I’m developing an open source data mode using a FSK modem and powerful LDPC codes. The initial use case is the Open IP over UHF/VHF project, but it’s available in the FreeDV API as a general purpose mode for sending data over radio channels.
It uses 2FSK or 4FSK, has a variety of LDPC codes available, works with bursts or streaming frames, and the sample rate and symbol rate can be set at init time.
The FSK modem has been around for some time, and is used for several applications such as balloon telemetry and FreeDV digital voice modes. Bill, VK5DSP, has recently done some fine work to tightly integrate the LDPC codes with the modem. The FSK_LDPC system has been tested over the air in Octave simulation form, been ported to C, and bundled up into the FreeDV API to make using it straight forward from the command line, C or Python.
We’re not using a “black box” chipset here – this is ground up development of the physical layer using open source, careful simulation, automated testing, and verification of our work on real RF signals. As it’s open source the modem is not buried in proprietary silicon so we can look inside, debug issues and integrate powerful FEC codes. Using a standard RTLSDR with a 6dB noise figure, FSK_LDPC is roughly 10dB ahead of the receiver in a sample chipset. That’s a factor of 10 in power efficiency or bit rate – your choice!
Performance
The performance is pretty close to what is theoretically possible for coded FSK [6]. This is about Eb/No=8dB (2FSK) and Eb/No=6dB (4FSK) for error free transmission of coded data. You can work out what that means for your application using:
MDS = Eb/No + 10*log10(Rb) + NF - 174 SNR = Eb/No + 10*log10(Rb/B)
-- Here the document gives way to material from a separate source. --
Simulation summary

transition-state theory on rev-vdW-DF2//r2SCAN+rVV10 predicts that the reaction O-H* + Hf(MeCp)2Me(OMe) → O-Hf(MeCp)2(OMe)* + CH4 (Hf(MeCp)2Me(OMe) = methoxo(methyl)bis(methylcyclopentadienyl)hafnium) on methylated a-SiO2 (SiOCH model) with 2.8 Si-CH3 and 1.4 OH per nm² (10 Pa gas pressure, 1.45 nm² cell) (remark: this method missed its lab check on sticking probabilities; one patch of a glass that a learned potential made; the slab may have a lower form; with estimated vibrations) has a log10 of the net rate per site in s⁻¹ at 150 °C, ignoring competing reactions of -1.2, a log10 of the net rate per site in s⁻¹ at 250 °C, ignoring competing reactions of -1.6, a log10 of the net rate per site in s⁻¹ at 350 °C, ignoring competing reactions of -1.8 and a log10 of the net rate per site in s⁻¹ at 450 °C, ignoring competing reactions of -1.9.
transition-state theory on ωB97M-V//r2SCAN+rVV10 gives the reaction O-H* + AlMe2(OiPr) → O-AlMe(OiPr)* + CH4 (AlMe2(OiPr) = isopropoxodimethylaluminium) at a full inhibitor layer of aniline (bound by aniline + OH* → C6H6N* + H2O; 4.5 per nm²), less one molecule per cell, on amorphous Al2O3 with 7.2 OH per nm² (1.11 nm² cell, gas at 10 Pa) (remark: not checked against measurements; an unconfirmed saddle; one patch of a glass that a learned potential made; other bonds change too; the slab has a lower form; with estimated vibrations) a log10 of the net rate per site in s⁻¹ at 150 °C, ignoring competing reactions of 0.2, a log10 of the net rate per site in s⁻¹ at 250 °C, ignoring competing reactions of -1.1 and a log10 of the net rate per site in s⁻¹ at 350 °C, ignoring competing reactions of -2.0.
transition-state theory on rev-vdW-DF2//r2SCAN+rVV10 gives the reaction [C4H9O3P]H* + HfI4 → [C4H9O3P]HfI3* + HI at a full inhibitor layer of butylphosphonic acid (bound by BuPO3H2 + OH* → PC4H10O3* + H2O; 3.3 per nm²), less one molecule per cell, on a-HfO2 slab with 6.7 surface OH per nm² (10 Pa gas pressure, 1.19 nm² cell) (remark: not checked against measurements; one patch of a glass that a learned potential made; with estimated vibrations) a log10 of the net rate per site in s⁻¹ at 150 °C, ignoring competing reactions of 2.6, a log10 of the net rate per site in s⁻¹ at 250 °C, ignoring competing reactions of 2.6 and a log10 of the net rate per site in s⁻¹ at 350 °C, ignoring competing reactions of 2.1.
transition-state theory on optB88-vdW//r2SCAN+rVV10 gives the reaction HCOOH → O2CH* + H* (by O-H scission) on bare Ru(0001) (1.01 nm² cell, gas at 10 Pa) (remark: r2SCAN+rVV10 missed its lab check on sticking probabilities; assumes that the H is carried off; with estimated vibrations) a log10 of the net rate per site in s⁻¹ at 150 °C, ignoring competing reactions of 4.6, a log10 of the net rate per site in s⁻¹ at 250 °C, ignoring competing reactions of 4.5, a log10 of the net rate per site in s⁻¹ at 350 °C, ignoring competing reactions of 4.5 and a log10 of the net rate per site in s⁻¹ at 450 °C, ignoring competing reactions of 4.4.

So if you were using 4FSK at 100 bits/s, with a 6dB Noise figure, the Minimum Detectable Signal (MDS) would be:
MDS = 6 + 10*log10(100) + 6 - 174 = -142dBm
Given a 3kHz noise bandwidth, the SNR would be:
SNR = 6 + 10*log10(100/3000) = -8.8 dB
How it Works
Here is the FSK_LDPC frame design:
At the start of a burst we transmit a preamble to allow the modem to syncronise. Only one preamble is transmitted for each data burst, which can contain as many frames as you like. Each frame starts with a 32 bit Unique Word (UW), then the FEC codeword consisting of the data and parity bits. At the end of the data bits, we reserve 16 bits for a CRC.
This figure shows the processing steps for the receive side:
Unique Word Selection
The Unique Word (UW) is a known sequence of bits we use to obtain “frame sync”, or identify the start of the frame. We need this information so we can feed the received symbols into the LDPC decoder in the correct order.
To find the UW we slide it againt the incoming bit stream and count the number of errors at each position. If the number of errors is beneath a certain threshold – we declare a valid frame and try to decode it with the LDPC decoder.
Even with pure noise (no signal) a random sequence of bits will occasionally get a partial match (better than our threshold) with the UW. That means the occasional dud frame detection. However if we dial up the threshold too far, we might miss good frames that just happen to have a few too many errors in the UW.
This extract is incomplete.